Fifth, cases such as Rashid Ramda, wanted for the Paris Metro bombings ten years ago, and who is still in the UK whilst France seeks extradition are completely unacceptable. We will begin consultation on setting a maximum time limit for all future extradition cases involving terrorism.

Sixth, we are already examining a new court procedure which would allow a pretrial process. We will also examine whether the necessary procedure can be brought about to give us a way of meeting the police and security service request that detention, pre-charge of terrorist suspects, be significantly extended.

Seventh, for those who are British nationals and cannot be deported, we will extend the use of control orders, any breach of which can mean imprisonment.

Eight, to expand the court capacity necessary to deal with this and other related issues. The Lord Chancellor will increase the number of special judges hearing such cases.

Nine, we will proscribe Hizb-ut-Tahira and the successor organisation of Al Mujahiroun. We will also examine the grounds for proscription to widen them and put forward proposals in the new legislation.

Ten, it is now necessary in order to acquire British citizenship that people attend a citizenship ceremony, swear allegiance to this country, and have a rudimentary grasp of the English language. We will review the threshold for this to make sure it is adequate, and we will establish with the Muslim community a commission to advise on how, consistent with peoples complete freedom to worship in the way they want and to follow their own religion and culture, there is better integration of those parts of the community presently inadequately integrated. I have asked Hazel Blears to make this part of the work she is currently undertaking.

Eleven, we will consult on a new power to order closure of a place of worship which is used as a centre for fomenting extremism, and will consult with Muslim leaders in respect of those clerics who are not British citizens to draw up a list of those not suitable to preach and who will be excluded from our country in future.

Twelve, we will bring forward the proposed measures on the security of our borders with a series of countries specifically designated for biometric visas over the next year. Meanwhile the Home Office and the Foreign & Commonwealth Office are compiling an international database of those individuals whose activities or views pose a threat to Britain’s security. Anyone on the database will be excluded from entry with any appeal only taking place outside the country.

We will consult widely on these measures, including with the other political parties of course. It is evidently a heavy agenda to take forward, but it’s necessary, and let me also again repeat and make it clear, if legislation can be made ready in time, and the right consensus is achieved, we are ready to recall parliament in September, at least to begin the debate over these measures.

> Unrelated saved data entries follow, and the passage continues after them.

First-principles data

## NiIn4 [Im-3m]
r2SCAN results
Ni-site Vzz: 0.00 ×10²¹ V/m²
In-site Vzz: -15.9 ×10²¹ V/m²
EFG asymmetry parameter η at the In site: 0.00
unsigned quadrupole coupling constant (QCC) of In: 296 MHz
frequency of the uppermost In NQR line: 49.4 MHz

## Rb3Cu2CoF9 [C2]
r²SCAN+U results
Cu-site Vzz: -23.3 ×10²¹ V/m²
EFG asymmetry parameter η at the Cu site: 0.66
unsigned quadrupole coupling constant (QCC) of Cu: 124 MHz
frequency of the uppermost Cu NQR line: 66.1 MHz
Co-site Vzz: 9.05 ×10²¹ V/m²
EFG asymmetry parameter η at the Co site: 0.12

## Bi4SnTe7 [P-3m1]
r²SCAN+rVV10 results
Sn-site Vzz: 0.67 ×10²¹ V/m²
EFG asymmetry parameter η at the Sn site: 0.00

## Ag2ZnI3Br [Pmn21]
r²SCAN+rVV10 results
Ag-site Vzz: -2.89 ×10²¹ V/m²
EFG asymmetry parameter η at the Ag site: 0.80
Zn-site Vzz: 0.93 ×10²¹ V/m²
EFG asymmetry parameter η at the Zn site: 0.68
unsigned quadrupole coupling constant (QCC) of Zn: 2.75 MHz
frequency of the uppermost Zn NQR line: 0.768 MHz

## Cs4TeClF [P21/m]
r²SCAN+rVV10 results
F-site Vzz: -0.85 ×10²¹ V/m²
EFG asymmetry parameter η at the F site: 0.58

## YMg2Au [Cmcm]
r2SCAN results
Y-site Vzz: 6.26 ×10²¹ V/m²
EFG asymmetry parameter η at the Y site: 0.24
Mg-site Vzz: -0.81 ×10²¹ V/m²
EFG asymmetry parameter η at the Mg site: 0.76
unsigned quadrupole coupling constant (QCC) of Mg: 3.88 MHz
frequency of the uppermost Mg NQR line: 1.07 MHz

## Li4CrRhO6 [P1]
r²SCAN+U results
Cr-site Vzz: -6.63 ×10²¹ V/m²
EFG asymmetry parameter η at the Cr site: 0.09
unsigned quadrupole coupling constant (QCC) of Cr: 24.1 MHz
frequency of the uppermost Cr NQR line: 12.0 MHz
Rh-site Vzz: -15.6 ×10²¹ V/m²
EFG asymmetry parameter η at the Rh site: 0.10

## NiCo2Ti3(PO4)6 [R3]
r²SCAN+U results
Ni-site Vzz: 0.62 ×10²¹ V/m²
EFG asymmetry parameter η at the Ni site: 0.45
unsigned quadrupole coupling constant (QCC) of Ni: 2.44 MHz
frequency of the uppermost Ni NQR line: 1.26 MHz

I want to make it clear yet again that this is not in any way whatever aimed at the decent law-abiding Muslim community of Great Britain. We know that this fringe of extremism does not truly represent Islam. We know British Muslims, in general, abhor the actions of the extremists. We acknowledge once again Muslim contribution to our country and welcome it. We welcome those who visit our country from abroad in peace, welcome those who know that in this country the respect and tolerance towards others which we believe in, is the surest guarantee of freedom and progress for people of all religious faiths.

But coming to Britain is not a right, and even when people have come here, staying here carries with it a duty. That duty is to share and support the values that sustain the British way of life. Those that break that duty and try to incite hatred or engage in violence against our country and it’s people have no place here. Over the coming months in the courts, in Parliament, in debate and engagement with all parts of our communities, we will work to turn these sentiments into reality, and that is my duty as Prime Minister.